Doing that isn’t just about building personal relationships – although that certainly helps – but about paying attention to the way you work with other departments and the signals you send when you need their assistance. Specifically…
1. Pay attention to how they prefer to communicate. You don’t have to totally subsume your own communication style to another department’s just to build good relationships, but it’s worth paying attention to how they seem to prefer to communicate and factoring that into your own approach. If, for instance, your IT department has a ticketing system for new issues, they’re not going to be fond of the person who always walks over to report a problem. More subtly, if you notice that you get faster answers from the marketing team when you pick up the phone and call them, you might find it useful to adapt to their style when you need something from them, even if you’re a dedicated emailer.

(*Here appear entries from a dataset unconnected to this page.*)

Simulation summary

Compound; Space group; Case; Functional; Remark; Result
Zn₂CrAl₃O₈; R-3m, No. 166; manganese incorporated on the chromium sublattice (MnCr), 1 out of 4; PBEsol; -; "net spin moment of the cell 13 μB; largest spin moment on one atom 3.353 μB"
Eu₃GaO₆; Cmc2₁, No. 36; neutral xenon interstitial (Xeᵢ), 40-atom host supercell, chemical potentials taken from the elemental phases; PBEsol; -; formation energy 7.65 eV
Rh₄Co₅ (100); I4/mmm, No. 139; slab thickness = 7.7 Å; HSE06; doubtful; work function 4.54 eV
CoVO₄ (001); C2/m, No. 12; slab thickness = 17.8 Å; HISS; doubtful: it includes the strain energy of another functional's geometry; surface energy 1.02 J/m2
PdCu3Au; Cm; -; r2SCAN; -; calculated band gap 0.00 eV
ordered Zr₀.₂₅Ti₀.₇₅Zn₂; P3m1, No. 156; -; PBEsol; -; "density of states within about 0.4 eV of the Fermi level 0.716 states/eV per atom; spin polarisation near the Fermi level -12.30 %; largest spin moment on one atom 1.094 μB"
Hg3Zn5S8; Pm; neutral Hg vacancy (site 1 of 3), 32-atom cell; HSE06; doubtful: the moment doesn't fit the electron count, so bands are partly filled on this k-mesh; "calculated widest gap near the Fermi level 1.525 eV; calculated gap between filled and empty levels 0.000 eV; net spin moment of the cell 1 μB; largest spin moment on one atom 0.357 μB"
Ca2Nb2O7; Fd-3m; Na substituting for Ca, 1 in 8; WC; -; "net spin moment of the cell 1 μB; largest spin moment on one atom 0.363 μB"
CdB₂GeO₆; R-3, No. 148; bismuth incorporated on the cadmium sublattice (BiCd), 1 out of 4; EV93; -; "calculated widest gap near the Fermi level 3.917 eV; calculated gap between filled and empty levels 0.000 eV"
LaCrCl₆; Fm-3m, No. 225; -; RS-DDH; -; magnetic moment 0.38 μB/atom
AuBiOS; Cmme, No. 67; silicon incorporated on the bismuth sublattice (SiBi), 1 out of 8; r2SCAN+SOC; -; density of states within about 0.4 eV of the Fermi level 0.135 states/eV per atom
Ir₂Cu₃Al₃ (11-20); P3m1, No. 156; slab thickness = 10.4 Å; PBEsol; -; work function 4.77 eV
HfVF₆; Fm-3m, No. 225; niobium incorporated on the vanadium sublattice (Nb_V), 1 out of 4; r2SCAN; -; "lattice constant a 8.202 Å; mean distance from the doped site to its 6 nearest neighbours 2.129 Å; change in volume per atom 2.903 %"
CoCuSn2; P-6m2; (11-20) surface, 6.0 Å film; PBEsol; -; magnetic moment 0.11 μB/atom
In₆AlGaPtO₈; F-43m, No. 216; -; PBEsol; -; "shear modulus (Hill average) 56.38 GPa; Young's modulus (Hill average) 149.1 GPa; highest zone-centre vibration of the computed cell 612.6 cm⁻¹; energy of mixing from In6Ga2PtO8 and In6Al2PtO8 in the Fm-3m structure -0.060 meV/atom; Poisson's ratio (Hill average) 0.322; longitudinal speed of sound in a polycrystal 5.392 km/s"
Li₉Sb₂As; Immm, No. 71; -; PBEsol+D3(BJ); -; volume 15.1 Å³/atom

2. Be thoughtful about the messages you’re sending around how you prioritize their work. You may not have a lot of control over how you need to prioritize another department’s work; after all, if the CEO needs a project done ASAP, that’s probably going to trump everything else. And of course, business needs should determine where projects fall in your queue. But it’s incredibly helpful to explain to people how you’re prioritizing their work and why, even if it means saying, “Realistically, I may not be able to tackle this until September because I have two product releases I need to finalize and a high-priority project for the sales director.”

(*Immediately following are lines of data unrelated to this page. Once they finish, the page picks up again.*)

Computed values

formula  space group  system  functional  remark  result  experiment
TiNbCN  P3m1  using the NbMoCN cell parameters  AM05  -  density of states within about 0.2 eV of the Fermi level 0.605 states/eV per atom; mean Fermi velocity 3.145 10⁵ m/s  -
gamma titanium aluminide  -  at 2 GPa  PBEsol  -  density of states within about 0.2 eV of the Fermi level 0.908 states/eV per atom; mean Fermi velocity 3.685 10⁵ m/s; shear modulus (Hill average) 73.14 GPa; Young's modulus (Hill average) 184.3 GPa; elastic constant C11 215.2 GPa; elastic constant C12 72.12 GPa  TiAl (γ, P4/mmm) at ambient pressure: shear modulus = 75.7 GPa (298 K), Young's modulus = 170 GPa (approximate value)
A15 Mo3Si  Pm-3n  -  PBEsol  doubtful  density of states within about 0.2 eV of the Fermi level 0.409 states/eV per atom  -
IrRuWTi  P4mm  using the TiWRuCu cell parameters  r2SCAN  -  density of states within about 0.2 eV of the Fermi level 1.004 states/eV per atom; mean Fermi velocity 2.917 10⁵ m/s; Drude plasma energy (mean over directions) 4.393 eV; Drude plasma energy (in the basal plane) 5.118 eV; Drude plasma energy (along c) 2.347 eV; resistivity times mean free path, ρλ (mean over directions) 9.729 10⁻¹⁶ Ω m²  -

Calculated properties

Task: estimate the PBEsol result for a (311)-oriented surface of PdAl2 in Fm-3m, no. 225 (3.6 Å thick).
Answer: E_surf 1.7 J m⁻²

Task: estimate the TPSS result for a (110)-oriented surface of chalcopyrite AgGaSe2 (8.4 Å thick).
Answer: ionization potential (IP) 5.7 eV

Task: estimate the r2SCAN result for Na substituting for Hf in HfTi4N5 in R-3m (1 in 4).
Answer: ΔE_sub 1.5 eV

Task: estimate the PET-MAD-S 1.6 (machine-learned potential) result for a N dopant on a C site in TaNbC in C2/m, no. 12 (1-in-8 doping, with +1.5% equibiaxial strain parallel to (11-20)).
Answer: ΔE_sub -0.9 eV

Task: estimate the PBEsol result for Mn2ZrSnO6 in R3, no. 146 (remark: not the ground state).
Answer: heat of formation -2.1 eV atom⁻¹

Q: What does PBE0@PBE give for a neutral Te monovacancy (next to 3 Ge and 3 Sb) in a sheet of GeSb2SeTe3 (28-atom supercell) (remark: doubtful)?
A: The ionization potential (IP) is 6.2 eV.

Q: What does SevenNet-l3i5 (machine-learned potential) give for Gd4LuSc3O12 in P-1, no. 2?
A: The transverse acoustic velocity v_T in polycrystalline form is 3.162 km s⁻¹ and the Debye temperature (elastic) is 446.2 K.

Q: What does r2SCAN give for an In dopant on a Si site (next to 3 Hf, 2 Si and 4 Zr) in ordered Zr0.5Hf0.5Si in P2_1/m, no. 11 (site fraction 1/16)?
A: The DOS within ~0.4 eV of E_F is 0.285 states/eV per atom.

3. Understand that they need to prioritize things too. Sometimes people get frustrated and antsy when another department isn’t moving their work along quickly enough – and sometimes that’s reasonable, but often there are perfectly sound reasons for the schedule they’re on, such as projects that have a higher level of business-urgency than yours do. Forgetting about that and pushing to jump the line is a good way to make another team really, really annoyed with you.
4. Explain the “why.” Especially when you’re making a last-minute request or asking for a significant amount of another department’s time, explaining the larger context – the “why” – will usually make people happier about helping out. If you just send over a major job and say, “Sorry, but we need this by Monday” with no further context, you’re likely to generate grumblings and resentment (and make people less inclined to bend over backward to help). But if you say, “I know this is a rush, but we just learned about this today and if we’re able to get it finalized by Monday, we’ll be able to have it in people’s hands before the summer sale ends,” it’s going to go over a lot better.
5. Keep them in the loop. If you’ve ever had another team neglect to tell you that they were pushing back the timeline for your project because something more important bumped it, or that their director nixed an element that was important to you, you know how frustrating it is not to be kept up-to-date about things that impact your work. Make sure that you’re not doing that to anyone else, by being vigilant about keeping people posted about the status of their projects and any changes that they’re likely to care about.
6. Don’t coast on friendships. Work relationships do matter – they matter a lot – but don’t fall into thinking that you can coast on a friendship when it comes to timely, high-quality work. Consistently doing great work and getting results is one of the best ways to build relationships with other teams, and without that, social bonds alone will usually end up failing to salvage things.